Let $f : [a, b] → \mathbb{R}$. Suppose that $f$ is Riemann integrable on $[a, b]$.
Define $F : [a, b] → \mathbb{R}$ by $F(x) := \int_{a}^{x}f(t) dt.$
Then $F$ is differentiable and for each $x$, $F'(x) = f(x).$”
Show that the above statement is true or not.

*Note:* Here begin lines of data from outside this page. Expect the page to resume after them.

Crystal & Symmetry & Theory & Result \\
\hline
Ag2CoSn3Se8 & R-3m & r2SCAN & DOS at EF with SOC 0.20 per eV per atom \\
tetragonal Bi4 Pd3 Pt1 Sr2 & P-4m2, #115 & r2SCAN+rVV10 & DOS at EF with SOC 0.46 per eV per atom \\
orthorhombic Au1 Rh1 Ta1 & Imm2, #44 & r2SCAN & DOS at EF with SOC 0.40 per eV per atom \\
Ba3Sn4Bi4 & Immm & r2SCAN+rVV10 & DOS at EF with SOC 0.39 per eV per atom \\
monoclinic B1 Ge2 Ir2 Sr2 & C2/m, #12 & r2SCAN & DOS at EF with SOC 0.29 per eV per atom \\
monoclinic As2 Sb1 Te3 Y6 & C2/m, #12 & r2SCAN+rVV10 & DOS at EF with SOC 0.34 per eV per atom \\
CaIrIn3Ga & Pmma & r2SCAN & DOS at EF with SOC 0.20 per eV per atom \\
rhombohedral S10 Ta4 Ti1 & R3m, #160 & r2SCAN+rVV10 & DOS at EF with SOC 0.52 per eV per atom; cohesive energy with SOC 5.70 eV per atom \\
Ta2WGe6 & C222 & r2SCAN & DOS at EF with SOC 0.26 per eV per atom \\
MnAu3Al2 & Cmmm & r2SCAN & DOS at EF with SOC 0.29 per eV per atom \\
MgPt2Si & Cmcm & r2SCAN & DOS at EF with SOC 0.23 per eV per atom; cohesive energy with SOC 4.96 eV per atom \\
tetragonal Fe1 Pt1 V2 & P4/mmm, #123 & r2SCAN & DOS at EF with SOC 0.83 per eV per atom; cohesive energy with SOC 5.04 eV per atom \\
monoclinic Mn1 S4 Se2 Ta2 & Cc, #9 & r2SCAN+rVV10 & DOS at EF with SOC 0.50 per eV per atom \\
orthorhombic C4 Ir1 Ti6 & Cmcm, #63 & r2SCAN & DOS at EF with SOC 0.28 per eV per atom; cohesive energy with SOC 6.82 eV per atom \\
monoclinic Ca1 Hf2 N6 Zr3 & C2/m, #12 & r2SCAN & DOS at EF with SOC 0.21 per eV per atom; cohesive energy with SOC 6.83 eV per atom \\
tetragonal Ga2 Ta2 Y1 & I4/mmm, #139 & r2SCAN & DOS at EF with SOC 0.67 per eV per atom \\
SrLa3Y2Te6 & C2/m & r2SCAN+rVV10 & DOS at EF with SOC 0.61 per eV per atom \\
tetragonal Au1 In1 La2 & P4/mmm, #123 & r2SCAN & DOS at EF with SOC 0.77 per eV per atom \\
monoclinic F7 Na3 Tl1 & Cm, #8 & r2SCAN & DOS at EF with SOC 0.07 per eV per atom \\
U3Al2Si3 & I4cm & r2SCAN & DOS at EF with SOC 0.79 per eV per atom \\
tetragonal Au1 Ca1 Ge2 Zn1 & I-4m2, #119 & r2SCAN & DOS at EF with SOC 0.21 per eV per atom \\
Pd2AsTe & P21/c & r2SCAN & DOS at EF with SOC 0.48 per eV per atom \\
W2Ni8Pt & C2/m & r2SCAN & DOS at EF with SOC 0.75 per eV per atom; cohesive energy with SOC 5.21 eV per atom \\
Rb2Hg7 & P-3m1 & r2SCAN & DOS at EF with SOC 0.34 per eV per atom \\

formula; space group; case; method; work function Φ [eV]
trigonal Ti4B2N3 (01-13) surface; P-3m1, No. 164; -; r2SCAN; 3.37
half-Heusler YPdBi; F-43m; (100) surface; r2SCAN; 3.53
hexagonal Mn3Pt (20-21) surface; P6_3/mmc, No. 194; -; r2SCAN; 4.37
hexagonal VGe2 (0001) surface; P6_222, No. 180; -; r2SCAN; 4.31
orthorhombic HoScNi (101) surface; Pnma, No. 62; without spin polarization; r2SCAN; 3.14
tetragonal Mn3Cu2As3 (112) surface; I4/mmm, No. 139; -; r2SCAN; 4.50
tetragonal Hg3Cd3In (110) surface; I4mm, No. 107; -; r2SCAN; 3.88
Sc2TcNi; P4/mmm; (001) surface; r2SCAN; 3.83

My start at a solution: Since $f : [a,b] \rightarrow \mathbb{R}$ is Riemann integrable, it follows that its upper and lower integrable are equal to each other. To show that $F$ is differentiable, we must show that for each $c\in[a,b],$ $\lim_{h\to0^-}$$F(c+h)-F(c)\over{h}$ = $\lim_{h\to0^+}$$F(c+h)-F(c)\over{h}$. Without loss of generality, we may assume $c+h\in[a,b]$ I don't know how to prove this is true and am not sure where to start with showing that for each $x$, $F'(x) = f(x).$
It is false without the requirement that $\;f\;$ is continuous. For example:
$$f(x)=\begin{cases}1,&x=\frac12\\{}\\0,&0\le x\le1 ,\,\,x\neq\frac12\end{cases}$$
Then $\;f\;$ is integrable (Riemann or whatever) in $\;[0,1]\;$, yet it can not be the derivative of another function (why?)